Brooklyn brought back swingman Alan Anderson on a 2-year/$3 million deal. Anderson is likely see a boost in minutes given the departures of Livingston and Pierce.
The big move for the Nets came when the participated in a cap-clearing trade with the Cavs and Celtics. The Nets got rid of the inefficient Marcus Thornton in exchange for combo-guard Jarret Jack, who will replace Livingston, and exciting Russian prospect Sergey Karasev. On the surface, this trade appears to be a win for all teams involved.

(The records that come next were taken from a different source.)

{"formula": "non-crystalline Ga-Zn oxide of metal composition Ga:Zn = 1:5", "case": "Ga atom (neighbours O at 1.82, 1.86, 1.86 and 1.91 Å; nearest metal Zn at 2.82 Å; 2.09 Å from the defect) at an O vacancy (charge +1; the missing O was bonded to 2 Ga and 1 Zn; nearest metals Ga at 1.6 Å, Zn at 1.8 Å, Ga at 2.1 Å, Zn at 3.4 Å and Zn at 3.4 Å)", "xc": "HSE06 on r²SCAN geometries", "remark": "a learned potential made the glass; this form is never the stable one in HSE06", "integrated s spin density within the atom's PAW sphere [electrons]": -0.002, "p component of the local spin magnetization in the PAW sphere [electrons]": -0.002, "d-orbital spin population in the atom's PAW sphere [electrons]": 0.001}
{"formula": "amorphous multicomponent oxide with In, Ga and Zn cations in a mole ratio of 1:1:2", "case": "O atom (neighbours Ga at 1.87 Å (which has 4 O), Zn at 1.93 Å (4 O), In at 2.06 Å (3 O); 3.46 Å from the defect) at an O vacancy (charge +1; the missing O was bonded to 1 In, 1 Ga and 2 Zn; nearest metals In at 1.8 Å, Zn at 2.4 Å, Zn at 2.4 Å, Ga at 2.7 Å and Zn at 3.4 Å)", "xc": "r2SCAN", "remark": "a learned potential made the glass; this form is never the stable one in HSE06", "integrated s spin density within the atom's PAW sphere [electrons]": 0.004, "p component of the local spin magnetization in the PAW sphere [electrons]": 0.060}
{"formula": "amorphous In-Ga-Zn oxide (In:Ga:Zn = 1:3:6)", "case": "Ga atom (neighbours O at 1.84, 1.86 and 1.86 Å; nearest metal Ga at 2.61 Å; 3.25 Å from the defect) with the most spin in its sphere at an O vacancy holding one H (charge 0; as H on metal; the missing O was bonded to 1 Ga and 3 Zn; nearest metals Zn at 1.5 Å, Ga at 2.1 Å, Zn at 2.6 Å, Zn at 3.1 Å and Ga at 3.2 Å)", "xc": "LAK on r²SCAN geometries", "remark": "a learned potential made the glass; this form is never the stable one in HSE06", "integrated s spin density within the atom's PAW sphere [electrons]": 0.056, "p component of the local spin magnetization in the PAW sphere [electrons]": 0.095, "d-orbital spin population in the atom's PAW sphere [electrons]": 0.014}
{"formula": "a-InGaZnO₄ model prepared by cooling at 270 K/ps", "case": "In atom (neighbours O at 2.16, 2.23, 2.25, 2.32 and 2.34 Å; nearest metal Ga at 2.97 Å; 2.08 Å from the defect) with the most spin in its sphere at an O vacancy (charge +1; the missing O was bonded to 3 In and 1 Ga; nearest metals In at 2.1 Å, In at 2.3 Å, Ga at 2.7 Å, In at 2.8 Å and In at 3.6 Å)", "xc": "r2SCAN", "remark": "a learned potential made the glass; it may ionize in a larger cell; this form is never the stable one in HSE06", "integrated s spin density within the atom's PAW sphere [electrons]": 0.164, "p component of the local spin magnetization in the PAW sphere [electrons]": 0.074, "d-orbital spin population in the atom's PAW sphere [electrons]": 0.000}
{"formula": "amorphous multicomponent oxide with In, Ga and Zn cations in a mole ratio of 2:1:2", "case": "H atom (neighbours Zn at 1.79 Å (which has 3 O), In at 1.96 Å (4 O), In at 2.42 Å (5 O); nearest O at 2.84 and 2.85 Å) at an O vacancy holding two H (charge +1; as two H on metals; the missing O was bonded to 3 In and 1 Zn; nearest metals In at 2.0 Å, Zn at 2.1 Å, In at 2.3 Å, In at 2.5 Å and Zn at 3.6 Å)", "xc": "r2SCAN", "remark": "a learned potential made the glass; the structure isn't a minimum in HSE06; this form is never the stable one in HSE06", "integrated s spin density within the atom's PAW sphere [electrons]": 0.022}
{"formula": "non-crystalline In-Zn oxide of metal composition In:Zn = 1:1", "case": "O atom (neighbours Zn at 1.97 Å (which has 4 O), In at 2.15 Å (5 O), In at 2.22 Å (6 O), In at 2.28 Å (5 O); 5.39 Å from the defect) at an O vacancy holding one H (charge 0; as H on metal; the missing O was bonded to 2 In and 2 Zn; nearest metals In at 2.0 Å, Zn at 2.1 Å, In at 2.2 Å, Zn at 2.3 Å and Zn at 3.0 Å)", "xc": "r2SCAN", "remark": "a learned potential made the glass; it may ionize in a larger cell; this form is never the stable one in HSE06", "integrated s spin density within the atom's PAW sphere [electrons]": 0.006, "p component of the local spin magnetization in the PAW sphere [electrons]": 0.062}
{"formula": "amorphous Ga-Zn oxide (Ga:Zn = 1:2)", "case": "O atom (neighbours Ga at 1.84 Å (which has 3 O), Zn at 1.88 Å (4 O), Zn at 1.88 Å (4 O); 3.22 Å from the defect) at an O vacancy holding one H (charge 0; as H on metal; the missing O was bonded to 3 Ga; nearest metals Ga at 1.7 Å, Ga at 1.9 Å, Ga at 2.1 Å, Zn at 2.6 Å and Zn at 3.4 Å)", "xc": "HSE06 on r²SCAN geometries", "remark": "a learned potential made the glass; it may ionize in a larger cell; this form is never the stable one in HSE06", "integrated s spin density within the atom's PAW sphere [electrons]": 0.006, "p component of the local spin magnetization in the PAW sphere [electrons]": 0.054}
{"formula": "non-crystalline In-Zn oxide of metal composition In:Zn = 1:3", "case": "Zn atom (neighbours O at 1.96, 1.99 and 2.05 Å; H at 1.65 Å; nearest metal Zn at 3.02 Å; 1.65 Å from the defect) at an O vacancy holding one H (charge 0; as H on metal; the missing O was bonded to 2 In and 2 Zn; nearest metals Zn at 2.0 Å, In at 2.1 Å, In at 2.4 Å, Zn at 3.0 Å and Zn at 3.1 Å)", "xc": "r2SCAN", "remark": "a learned potential made the glass; this form is never the stable one in HSE06", "integrated s spin density within the atom's PAW sphere [electrons]": 0.012, "p component of the local spin magnetization in the PAW sphere [electrons]": 0.016, "d-orbital spin population in the atom's PAW sphere [electrons]": 0.007}
{"formula": "non-crystalline In-Zn oxide of metal composition In:Zn = 2:1", "case": "O atom (neighbours In at 2.19 Å (which has 6 O), Zn at 2.21 Å (4 O), In at 2.24 Å (5 O), In at 2.27 Å (6 O), In at 2.41 Å (4 O); 2.98 Å from the defect) at an O vacancy (charge +1; the missing O was bonded to 3 In and 1 Zn; nearest metals In at 1.8 Å, In at 2.2 Å, Zn at 2.2 Å, In at 2.8 Å and In at 3.6 Å)", "xc": "HSE06 on r²SCAN geometries", "remark": "a learned potential made the glass; it may ionize in a larger cell; this form is never the stable one in HSE06", "integrated s spin density within the atom's PAW sphere [electrons]": 0.009, "p component of the local spin magnetization in the PAW sphere [electrons]": 0.057}
{"formula": "amorphous multicomponent oxide with In, Ga and Zn cations in a mole ratio of 1:4:1", "case": "Ga atom (neighbours O at 1.78, 1.81 and 1.87 Å; nearest metal Ga at 2.90 Å; 1.55 Å from the defect) at an O vacancy (charge +1; the missing O was bonded to 1 In and 2 Ga; nearest metals Ga at 1.5 Å, Ga at 1.8 Å, In at 2.2 Å, Ga at 3.4 Å and In at 3.4 Å)", "xc": "r2SCAN", "remark": "a learned potential made the glass; this form is never the stable one in HSE06", "integrated s spin density within the atom's PAW sphere [electrons]": 0.042, "p component of the local spin magnetization in the PAW sphere [electrons]": 0.073, "d-orbital spin population in the atom's PAW sphere [electrons]": 0.019}
{"formula": "non-crystalline Ga-Zn oxide of metal composition Ga:Zn = 2:1", "case": "O atom (neighbours Ga at 1.90 Å (which has 4 O), Ga at 1.90 Å (4 O), Ga at 1.95 Å (3 O); 2.99 Å from the defect) at an O vacancy (charge +1; the missing O was bonded to 2 Ga and 1 Zn; nearest metals Ga at 1.5 Å, Zn at 2.3 Å, Ga at 2.4 Å, Ga at 3.0 Å and Ga at 3.1 Å)", "xc": "HSE06 on r²SCAN geometries", "remark": "a learned potential made the glass; this form is never the stable one in HSE06", "integrated s spin density within the atom's PAW sphere [electrons]": 0.009, "p component of the local spin magnetization in the PAW sphere [electrons]": 0.049}
{"formula": "non-crystalline In-Ga oxide of metal composition In:Ga = 2:1", "case": "In atom (neighbours O at 2.11, 2.15, 2.18, 2.20 and 2.21 Å; nearest metal In at 3.13 Å; 2.14 Å from the defect) at an O vacancy (charge +1; the missing O was bonded to 3 In and 1 Ga; nearest metals In at 1.9 Å, In at 2.1 Å, Ga at 2.2 Å, In at 2.7 Å and Ga at 3.3 Å)", "xc": "HSE06 on r²SCAN geometries", "remark": "a learned potential made the glass; this form is never the stable one in HSE06", "integrated s spin density within the atom's PAW sphere [electrons]": 0.032, "p component of the local spin magnetization in the PAW sphere [electrons]": 0.031, "d-orbital spin population in the atom's PAW sphere [electrons]": 0.014}
{"formula": "Ga₂O₃ in the amorphous state", "case": "Ga atom (neighbours O at 1.77, 1.82, 1.87 and 1.88 Å; nearest metal Ga at 2.80 Å; 5.43 Å from the defect) at an O vacancy holding one H (charge 0; as H on metal; the missing O was bonded to 3 Ga; nearest metals Ga at 1.7 Å, Ga at 1.8 Å, Ga at 2.4 Å, Ga at 3.0 Å and Ga at 3.2 Å)", "xc": "HSE06 on r²SCAN geometries", "remark": "a learned potential made the glass; this form is never the stable one in HSE06", "integrated s spin density within the atom's PAW sphere [electrons]": 0.001, "p component of the local spin magnetization in the PAW sphere [electrons]": 0.002, "d-orbital spin population in the atom's PAW sphere [electrons]": 0.001}
{"formula": "amorphous In-Ga-Zn oxide (In:Ga:Zn = 2:1:1)", "case": "Zn atom (neighbours O at 1.94, 1.95, 2.05 and 2.27 Å; H at 1.67 Å; nearest metal In at 2.99 Å; 1.67 Å from the defect) at an O vacancy holding two H (charge +1; as two H on metals; the missing O was bonded to 1 In, 1 Ga and 2 Zn; nearest metals In at 1.8 Å, Zn at 2.2 Å, Zn at 2.2 Å, Ga at 2.3 Å and Zn at 3.5 Å)", "xc": "LAK on r²SCAN geometries", "remark": "a learned potential made the glass; the structure isn't a minimum in HSE06; this form is never the stable one in HSE06", "integrated s spin density within the atom's PAW sphere [electrons]": -0.013, "p component of the local spin magnetization in the PAW sphere [electrons]": 0.008, "d-orbital spin population in the atom's PAW sphere [electrons]": 0.080}
{"formula": "amorphous multicomponent oxide with In, Ga and Zn cations in a mole ratio of 3:2:1", "case": "In atom (neighbours O at 2.14, 2.14, 2.19, 2.19, 2.25 and 2.29 Å; nearest metal Ga at 3.20 Å; 4.66 Å from the defect) at an O vacancy (charge +1; the missing O was bonded to 1 In and 2 Ga; nearest metals Ga at 1.8 Å, Ga at 2.1 Å, In at 2.6 Å, Ga at 3.3 Å and Zn at 3.6 Å)", "xc": "r2SCAN", "remark": "a learned potential made the glass; it may ionize in a larger cell; this form is never the stable one in HSE06", "integrated s spin density within the atom's PAW sphere [electrons]": 0.004, "p component of the local spin magnetization in the PAW sphere [electrons]": 0.001, "d-orbital spin population in the atom's PAW sphere [electrons]": 0.000}
{"formula": "non-crystalline Ga-Zn oxide of metal composition Ga:Zn = 1:1", "case": "O atom (neighbours Ga at 1.88 Å (which has 4 O), Ga at 1.91 Å (4 O), Ga at 1.92 Å (4 O); 2.91 Å from the defect) at an O vacancy (charge +1; the missing O was bonded to 1 Ga and 2 Zn; nearest metals Ga at 1.6 Å, Zn at 1.6 Å, Zn at 2.5 Å, Ga at 3.3 Å and Ga at 3.3 Å)", "xc": "r2SCAN", "remark": "a learned potential made the glass; this form is never the stable one in HSE06", "integrated s spin density within the atom's PAW sphere [electrons]": 0.010, "p component of the local spin magnetization in the PAW sphere [electrons]": 0.063}
DFT results

BaSbGaS4 (P21/m), Br replacing S (Br_S) (site 1 of 3), sublattice concentration 1/16 by DFT-HSE06 → calculated max. energy gap near E_F 2.357 eV, calculated energy gap between occupied and unoccupied states 0.000 eV, largest on-site spin moment 0.173 Bohr magnetons
Na2CaGeCl6 (R3), I substituting for Cl (site 1 of 2), 1 in 24 by DD-r²SCANH → calculated max. energy gap near E_F 6.147 eV, calculated energy gap between occupied and unoccupied states 6.147 eV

Brooklyn didn’t have a pick this year, thanks to Danny Ainge, but some draft-day trades netted them Xavier Thames and Markel Brown. Both were effective college players but don’t project as anything more than marginal NBA talents.
Brooklyn simply didn’t have the cap space or draft picks to do much and they won’t for the next few years. That’s what happens when you make Joe Johnson the 2nd highest paid player in the NBA and mortgage your entire future for aging Kevin Garnett, Paul Pierce, and Jason Terry.
If Brook Lopez is healthy, the Nets definitely have the talent to make the playoffs again. But don’t kid yourselves, this team is not a contender and they won’t be for a while.
New York Knicks (37-45)For more on the Knicks, visit Buckets over Broadway
On top of hiring Derek Fisher, Phil Jackson’s big move this offseason was obviously retaining Carmelo Anthony. Melo is a polarizing figure but the Knicks couldn’t afford to just let him leave. He alone makes them a playoff threat in the East.
The Knicks managed to shed some bad contracts by sending Raymond Felton and Tyson Chandler to Dallas in exchange for Jose Calderon, Wayne Ellington, Shane Larkin, Samuel Dalembert, and a couple future second rounders. Calderon and Dalembert are likely to start right away. Ellington gives the team another shooter. It remains to be seen whether or not Larkin is an NBA talent, but he’s too young to give up on.
The Knicks added three players through the draft, most notably combo forward Cleanthony Early out of Wichita State. Early was expected to be a first-round pick so getting him at 34th overall was a great value pick by Phil Jackson. He’s likely to see major minutes as a rookie at both forward spot.
They also brought in Jason Smith, a canter who highlights as one of the league’s best mid-range shooters, using their Mid-Level Exception. Amar’e Stoudemire and Andrea Bargnani cannot be trusted to hold up so, like Dalembert, Smith could be in for big minutes. They also re-signed center Cole Aldrich.
All in all the Knicks made some nice moves and are going to be in position to make a major splash next year once Amar’e is off the books. Having Carmelo keeps them in the hunt for one of the last playoff spots in the East.
Philadelphia 76ers (19-63)For more on Philly, visit The Sixer Sense
The 76ers are likely to be tanking again and that is why they haven’t made any signings. But they added a lot of guys through the draft, though perhaps their two best additions are unlikely to join the team this year.
Joel Embiid was a risk worth taking at #3. He’s a dynamic talent on both ends of the floor and will become another building block for this franchise if his body cooperates. Dario Saric was widely-regarded as one of the best prospects in the draft, and while he’s unlikely to play in the NBA this year, he was also a good risk at #12.
Philly also added KJ McDaniels, Jerami Grant, Vasilije Micic, Pierre Jackson, and Jordan McRae. College hoops fans should also note that the Sixers brought in Aaron Craft and Sean Kilpatrick as undrafted signings. Both are unlikely to make a roster, but it’s a story worth following.
The 76ers are making it abundantly clear that they’re not trying to rush the rebuilding process. It may not be what their fans want to see, but the added a lot of talent this offseason. It just might not impact the win column right away.
If I had to guess, I’d say the division shakes out pretty similar to last year. Toronto should win, they’re simply the best team. Philly will likely be bottom-feeders. The Knicks have a chance to leap the Nets, however, and even the Celtics should be in for some improvement.